Passage provided START

2019Andrew Combs & Caitlin Rose
MarchDoors 8pm, Show 9pm - $12adv/ $14
Andrew Combs & Caitlin Rose
On his EP, 5 Covers & A Song (New West Records), Combs showcases songs that have had an impact on him at different points in his life. Songs by The Strokes and Radiohead are a nostalgic look back at teenage self discovery, while Loudon Wainwright III’s “4 x 10” represents a more current perspective, reflecting on his life now as a husband and father.
“4 x 10 sparked the initial idea to record a collection of covers,” says Combs. “Jordan Lehning (producer) and I had a bonding moment over this tune and how perfect we thought it was. In fact, we even thought of doing the whole EP of just Loudon songs. In my opinion he is one of the few writers who can cover the territory of familial relationships in such a shrewd and comfortable manner.
“I wanted at least a couple of these tunes on the EP to be nostalgic for me,” Combs continues. “I was a huge fan of The Strokes’ two first records when I was in high school. My friends and I used to dress like them — I had a white belt and white chucks I’d rock every day! I actually have Radiohead to thank for getting me into music. I remember the exact moment when my friend passed me a burned CD of Amnesiac in history class one day. I was probably 14. It was my first Radiohead record, and I worked back in their catalog from there, loving everything I heard. They still mean a lot to me as a band. Everything they do pushes into new territory — music, lyrics, artwork, etc… “
The idea for the EP evolved as a setting to recognize some of his favorite songwriters. “We all know that Blake Mills is a tremendous guitar player, but it’s his knack for songwriting and arranging that keeps me coming back to his records. Lucinda is the queen of songwriting in my book. No one else can portray a picture like her. She’s up there with Tom Waits, Townes and Guy Clark when it comes to words. I wanted a love song on the EP — something that came from a feeling of adoration. It’s a simple bed of music that her words dance on, but the build of the tune helps portray the yearning for someone. I couldn’t be happier with this version. I’d like to think Lucinda would enjoy it as well.”

Passage provided END

#### [Activity]
Answer these from the Andrew Combs text above.
1. Which song sparked the idea to record a collection of covers?
2. Which Radiohead record did a friend pass to Combs in history class?
3. Who does Combs call the queen of songwriting?

Records shown START

O 9.586 3.045 -1.567
S 3.704 9.182 -1.628
S 9.924 5.926 -1.464
S 16.747 9.264 -1.47
O 15.497 3.121 -1.194
S 8.372 0.411 -0.955
S 14.922 6.017 -0.976
S 14.744 0.261 -0.843
S 6.844 9.267 -0.475
S 13.235 9.059 -0.443
S 12.694 3.197 0.629
S 5.775 2.999 1.091
S 2.487 2.224 1.209
S 4.899 6.44 1.215
S 11.382 12.02 1.48
S 17.923 12.018 1.526
S 4.906 12.118 1.548
S 11.366 6.291 1.641
O 4.208 9.274 1.589
S 9.079 2.944 1.83
S 15.835 3.184 1.848
O 17.291 9.147 1.816
O 10.689 9.162 1.773
P 3.908 7.748 2.118
P 13.787 3.16 2.163
P 3.833 10.654 2.284
P 10.42 10.651 2.339
S 14.925 10.825 2.339
S 8.36 10.891 2.295
S 14.976 7.434 2.399
S 8.342 7.493 2.366
P 10.401 7.703 2.413
P 7.146 3.045 2.465
O 13.538 1.87 3.104
O 13.518 4.377 3.19
O 6.998 4.327 3.395
P 14.177 9.137 3.403
P 7.577 9.218 3.357
O 6.841 1.837 3.482
P 10.162 2.991 3.703
O 10.785 10.454 3.897
O 10.754 7.964 3.964
P 13.887 1.607 4.653
S 9.441 1.318 4.813
P 13.864 4.558 4.756
S 9.561 4.737 4.756
P 10.511 9.236 4.919
S 12.936 0.182 5.437
S 12.905 5.918 5.631
S 11.615 9.248 6.44

Mn in place of one P atom (MnO18P23S36, charge -2, atomic moments summing to 3.8 μB), loosely relaxed in r2SCAN+rVV10:
78
Lattice="8.2711 0 -6.7553 0 12.1715 0 11.3889 0 6.9545" pbc="T T T"
S 7.544 3.037 -5.869
P 5.628 7.65 -4.592
P 5.627 10.603 -4.591
P 8.933 3.03 -4.549
S 10.03 7.431 -4.537
S 10.036 10.839 -4.542
O 8.77 1.793 -3.518
Mn 12.073 3.02 -3.486
O 8.792 4.282 -3.535
P 9.308 9.138 -3.494
P 5.478 3.045 -3.139
O 12.546 7.894 -3.059
O 12.552 10.373 -3.063
O 5.987 7.88 -3.034
O 5.985 10.372 -3.033
S 11.324 1.164 -2.092
S 4.653 1.349 -2.125
S 4.65 4.736 -2.118
S 11.345 4.903 -2.112
P 12.307 9.135 -2.059
P 9.362 1.563 -2.014
P 15.89 1.57 -2.021
P 9.38 4.521 -2.03
P 15.888 4.52 -2.018
P 5.725 9.125 -2.042
O 2.287 3.038 -1.661
S 3.686 9.124 -1.701
S 10.295 9.143 -1.611
O 9.136 3.047 -1.39
O 15.548 3.044 -1.439
S 14.884 0.186 -1.21
S 14.883 5.902 -1.204
S 8.263 0.292 -1.091
S 8.292 5.814 -1.126
S 13.433 9.134 -0.551
S 6.798 9.124 -0.503
S 12.916 3.045 0.596
S 4.746 6.291 1.277
S 4.758 11.968 1.272
S 2.451 3.006 1.361
S 11.491 6.291 1.405
S 11.476 11.976 1.413
S 5.406 3.048 1.468
S 17.974 6.258 1.546
S 17.969 11.997 1.546
O 4.048 9.131 1.553
O 10.785 9.131 1.663
O 17.303 9.127 1.767
S 15.969 3.044 1.878
S 9.749 3.051 1.993
P 7.314 3.047 2.141
P 13.932 3.043 2.172
S 8.458 7.425 2.219
P 3.814 7.654 2.168
P 3.82 10.611 2.164
S 8.45 10.824 2.227
S 14.958 7.432 2.297
P 10.518 7.649 2.251
P 10.511 10.611 2.256
S 14.956 10.819 2.302
O 7.302 1.767 3.19
O 13.637 1.787 3.158
O 7.301 4.325 3.192
O 13.635 4.295 3.162
P 7.678 9.12 3.241
P 14.175 9.124 3.326
O 10.882 7.883 3.813
O 10.877 10.372 3.817
P 10.485 3.042 3.873
P 13.99 1.569 4.716
P 13.987 4.509 4.721
P 10.609 9.126 4.8
S 9.648 1.34 4.935
S 9.647 4.744 4.934
S 8.584 9.12 5.172
S 13.023 0.178 5.541
S 13.019 5.896 5.55
S 11.683 9.125 6.348

Mn in place of one P atom (MnO18P23S36, charge +3, atomic moments summing to 1.8 μB), loosely relaxed in r2SCAN+rVV10:
78
Lattice="8.2711 0 -6.7553 0 12.1715 0 11.3889 0 6.9545" pbc="T T T"
S 8.009 2.99 -6.034
S 11.094 3.257 -5.018
S 10.155 7.364 -4.733
S 10.052 10.781 -4.617
P 9.11 2.966 -4.419
P 9.308 9.009 -3.688
O 8.979 1.707 -3.569
O 8.783 4.229 -3.48
P 5.418 3.145 -3.161
O 6.069 10.416 -3.158
P 12.039 3.38 -3.147
O 6.057 7.91 -3.114
O 12.56 7.866 -3.072
O 12.486 10.361 -3.016
S 4.702 1.387 -2.188
S 11.851 1.577 -2.188
P 5.787 9.175 -2.155
S 4.603 4.786 -2.06
P 12.237 9.08 -2.065
P 15.777 1.575 -1.965
P 15.705 4.52 -1.955
S 11.248 4.958 -2.003
P 9.185 4.496 -1.932
Mn 9.615 1.452 -1.779
S 3.76 9.174 -1.78
S 10.194 8.958 -1.741
O 2.319 2.987 -1.55
S 16.862 9.032 -1.492
O 15.438 3.035 -1.366
O 9.053 3.149 -1.208
S 1.529 5.779 -1.171
S 8.198 5.968 -1.181
S 14.865 0.143 -1.138
S 14.712 5.897 -1.138
S 6.872 9.225 -0.604
S 13.267 9.111 -0.482
S 9.476 11.931 -0.3
S 6.315 3.015 0.694
S 12.751 3.13 0.726
S 10.892 12.014 1.181
S 4.943 6.307 1.274
S 11.359 6.302 1.304
S 18.04 11.96 1.339
S 4.782 12.027 1.373
S 18.034 6.265 1.462
O 10.432 9.119 1.563
O 4.189 9.153 1.551
O 17.36 9.125 1.666
S 9.419 3.136 1.908
S 15.881 3.188 1.874
P 3.932 7.661 2.118
S 15.011 7.436 2.237
P 10.348 7.589 2.212
P 3.842 10.601 2.182
P 17.07 10.605 2.241
S 15.015 10.828 2.197
P 7.385 3.052 2.256
P 13.859 3.11 2.267
S 8.305 7.264 2.303
P 17.069 7.658 2.29
P 10.024 10.468 2.266
S 8.019 10.685 2.365
O 7.126 1.79 3.232
O 13.618 1.817 3.201
O 7.077 4.289 3.24
P 14.238 9.143 3.249
O 13.564 4.317 3.294
P 7.513 8.861 3.45
O 10.849 7.916 3.71
O 10.689 10.414 3.69
P 10.309 3.132 3.844
P 14.026 1.545 4.746
P 10.585 9.114 4.749
S 9.57 1.391 4.834
P 13.95 4.483 4.856
S 9.487 4.79 4.893
S 13.092 0.118 5.546
S 11.77 9.222 6.192

Mn in place of one P atom (MnO18P23S36, charge +1, atomic moments summing to 3.2 μB), relaxed in HSE06:
78
Lattice="8.2711 0 -6.7553 0 12.1715 0 11.3889 0 6.9545" pbc="T T T"
S 7.738 3.038 -5.968
S 6.635 6.299 -5.355
S 10.151 7.519 -4.737
S 10.084 10.88 -4.668
P 9.033 2.853 -4.568
P 5.648 7.672 -4.539
Mn 12.367 1.979 -3.991
O 9.237 4.16 -3.693
P 9.341 9.153 -3.671
O 8.701 1.758 -3.461
P 5.337 3.138 -3.194
O 12.515 7.933 -3.081
O 6.035 7.922 -3
O 5.994 10.407 -3.039
O 12.522 10.402 -2.989
S 12.03 4.002 -2.842
P 10.092 4.305 -2.315
S 11.285 0.866 -2.233
S 4.581 1.414 -2.225
S 4.547 4.765 -2.104
P 9.383 1.516 -2.009
P 12.228 9.119 -2.037
P 5.767 9.176 -2.032
P 15.784 4.592 -1.815
P 15.699 1.634 -1.748
O 2.203 3.049 -1.688
S 3.744 9.149 -1.652
S 10.196 9.207 -1.742
O 9.51 3.039 -1.508
S 16.774 9.242 -1.5
S 9.802 5.925 -1.414
O 15.525 3.128 -1.193
S 8.321 0.4 -0.925
S 14.944 6.012 -0.95
S 14.783 0.28 -0.849
S 13.267 9.086 -0.484
S 6.875 9.219 -0.52
S 12.714 3.2 0.645
S 5.761 3.033 1.12
S 2.373 2.312 1.175
S 4.903 6.454 1.215
S 11.357 12.02 1.468
S 17.909 11.993 1.513
S 4.862 12.122 1.508
S 11.384 6.313 1.607
O 4.2 9.278 1.58
S 9.052 2.996 1.83
O 17.284 9.134 1.796
O 10.693 9.167 1.758
S 15.837 3.194 1.852
P 3.915 7.76 2.111
P 13.799 3.161 2.172
S 8.373 7.49 2.342
P 10.415 10.646 2.324
P 3.828 10.658 2.263
S 14.937 10.795 2.348
S 8.364 10.859 2.288
S 14.99 7.429 2.388
P 10.421 7.711 2.389
P 16.986 10.605 2.371
P 7.13 3.074 2.48
O 13.564 1.872 3.104
O 13.538 4.368 3.2
P 7.611 9.189 3.343
O 6.987 4.34 3.421
P 14.209 9.113 3.404
O 6.855 1.862 3.489
P 10.147 3.021 3.668
O 10.775 7.971 3.932
O 10.781 10.448 3.874
P 13.921 1.604 4.641
S 9.556 4.739 4.739
S 9.451 1.359 4.776
P 13.89 4.543 4.756
P 10.526 9.231 4.888
S 12.991 0.176 5.426
S 12.936 5.891 5.641
S 11.628 9.25 6.404

Mn in place of one P atom (MnO18P23S36, atomic moments summing to 3.8 μB), relaxed in HSE06:
78
Lattice="8.2711 0 -6.7553 0 12.1715 0 11.3889 0 6.9545" pbc="T T T"
S 7.64 3.055 -6.011
S 6.621 6.265 -5.361
P 8.969 2.917 -4.67
S 10.122 7.46 -4.574
P 5.662 10.589 -4.563
S 10.153 10.835 -4.59
P 5.666 7.654 -4.545
Mn 12.105 3.134 -3.767
O 9.091 4.222 -3.75
O 8.687 1.786 -3.564
P 9.402 9.159 -3.539
P 5.35 3.063 -3.132
O 12.601 7.895 -3.053
O 12.616 10.374 -3.051
O 6.043 7.891 -3.003
O 6.045 10.374 -3.018
S 11.378 1.324 -2.427
P 9.533 4.532 -2.216
S 11.532 4.817 -2.224
S 4.572 1.368 -2.128
P 9.395 1.613 -2.126
S 4.548 4.721 -2.092
P 12.361 9.135 -2.057
P 5.8 9.138 -2.023
P 15.828 1.581 -1.774
O 2.185 3.019 -1.668
P 15.835 4.537 -1.742
S 10.351 9.153 -1.656
S 3.776 9.138 -1.641
O 9.214 3.095 -1.535
S 8.479 5.891 -1.425
O 15.64 3.053 -1.154
S 8.554 0.28 -1.083
S 14.978 0.185 -0.875
S 14.988 5.917 -0.818
S 6.905 9.14 -0.511
S 13.459 9.131 -0.536
S 12.781 3.067 0.649
S 5.726 3.108 1.218
S 2.484 2.471 1.272
S 4.808 6.298 1.282
S 4.902 11.937 1.288
S 11.382 6.269 1.403
S 11.413 11.983 1.436
S 17.991 11.969 1.545
O 4.173 9.13 1.572
O 10.74 9.128 1.666
S 9.033 3.09 1.814
O 17.326 9.118 1.802
S 15.878 3.078 1.897
P 13.84 3.06 2.197
S 8.409 7.45 2.234
P 3.888 7.671 2.174
P 3.925 10.599 2.17
P 10.459 7.657 2.254
P 10.471 10.596 2.268
S 8.423 10.821 2.25
S 15.004 7.438 2.385
S 15.002 10.806 2.366
P 7.126 3.088 2.523
O 13.576 1.797 3.156
O 13.557 4.295 3.189
P 7.666 9.133 3.276
P 14.254 9.127 3.41
O 6.954 1.838 3.495
O 6.965 4.316 3.52
P 10.187 3.068 3.609
O 10.844 7.879 3.799
O 10.851 10.358 3.811
S 9.581 1.363 4.698
P 13.914 1.559 4.706
P 13.895 4.497 4.747
S 9.589 4.751 4.737
P 10.597 9.115 4.794
S 8.578 9.12 5.18
S 12.974 0.146 5.5
S 12.944 5.872 5.593
S 11.678 9.107 6.325

Mn in place of one P atom (MnO18P23S36, charge -1, atomic moments summing to 4.6 μB), loosely relaxed in HSE06:
78
Lattice="8.2711 0 -6.7553 0 12.1715 0 11.3889 0 6.9545" pbc="T T T"
S 7.53 3.086 -5.888
S 6.616 12.012 -5.348
P 8.991 3.121 -4.654
S 10.119 7.419 -4.57
P 5.666 7.676 -4.575
S 10.123 10.807 -4.574
P 5.665 10.616 -4.545
O 8.965 1.833 -3.689
Mn 12.142 3.164 -3.609
O 8.827 4.301 -3.568
P 9.4 9.116 -3.536
P 5.397 3.035 -3.135
O 12.608 7.877 -3.058
O 12.605 10.349 -3.067
O 6.032 7.891 -3.028
O 6.027 10.369 -3.002
S 11.489 1.236 -2.281
P 9.513 1.547 -2.19
S 4.564 1.383 -2.1
P 9.404 4.501 -2.065
S 4.57 4.711 -2.134
S 11.357 4.94 -2.137
P 12.354 9.117 -2.069
P 5.786 9.119 -2.025
P 15.878 1.552 -1.774
P 15.863 4.503 -1.778
O 2.182 3.057 -1.692
S 3.758 9.114 -1.665
S 10.349 9.108 -1.652
O 9.245 2.99 -1.509
S 8.437 0.217 -1.344
O 15.672 3.028 -1.168
S 8.267 5.695 -1.103
S 15.031 0.164 -0.859
S 15.001 5.886 -0.868
S 13.461 9.123 -0.551
S 6.877 9.104 -0.508
S 12.806 3.004 0.636
S 5.773 3.014 1.208
S 2.493 3.28 1.24
S 4.847 6.287 1.292
S 4.839 11.918 1.256
S 11.392 6.269 1.396
S 11.38 11.978 1.381
S 18.002 6.295 1.547
O 4.14 9.104 1.564
O 10.733 9.123 1.645
S 9.085 3.033 1.809
O 17.325 9.152 1.796
S 15.898 3.015 1.902
P 13.862 3.018 2.187
S 8.412 7.433 2.225
P 3.891 7.639 2.173
P 10.461 7.653 2.241
P 3.892 10.577 2.16
P 10.456 10.594 2.234
S 8.406 10.807 2.219
S 15.004 7.464 2.347
S 15.001 10.82 2.379
P 7.164 3.021 2.495
O 13.581 4.283 3.143
O 13.573 1.779 3.176
P 7.664 9.12 3.253
P 14.234 9.132 3.389
O 7.025 1.782 3.491
O 7.004 4.262 3.49
P 10.216 3.037 3.609
O 10.843 7.89 3.786
O 10.841 10.368 3.78
S 9.635 1.346 4.731
P 13.911 1.583 4.736
P 13.916 4.518 4.697
S 9.616 4.731 4.719
P 10.594 9.131 4.772
S 8.576 9.126 5.158
S 12.967 5.927 5.49
S 12.963 0.198 5.571
S 11.672 9.136 6.306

Records shown END

#### [Expected answer]
1. Loudon Wainwright III’s “4 x 10.”
2. Amnesiac.
3. Lucinda.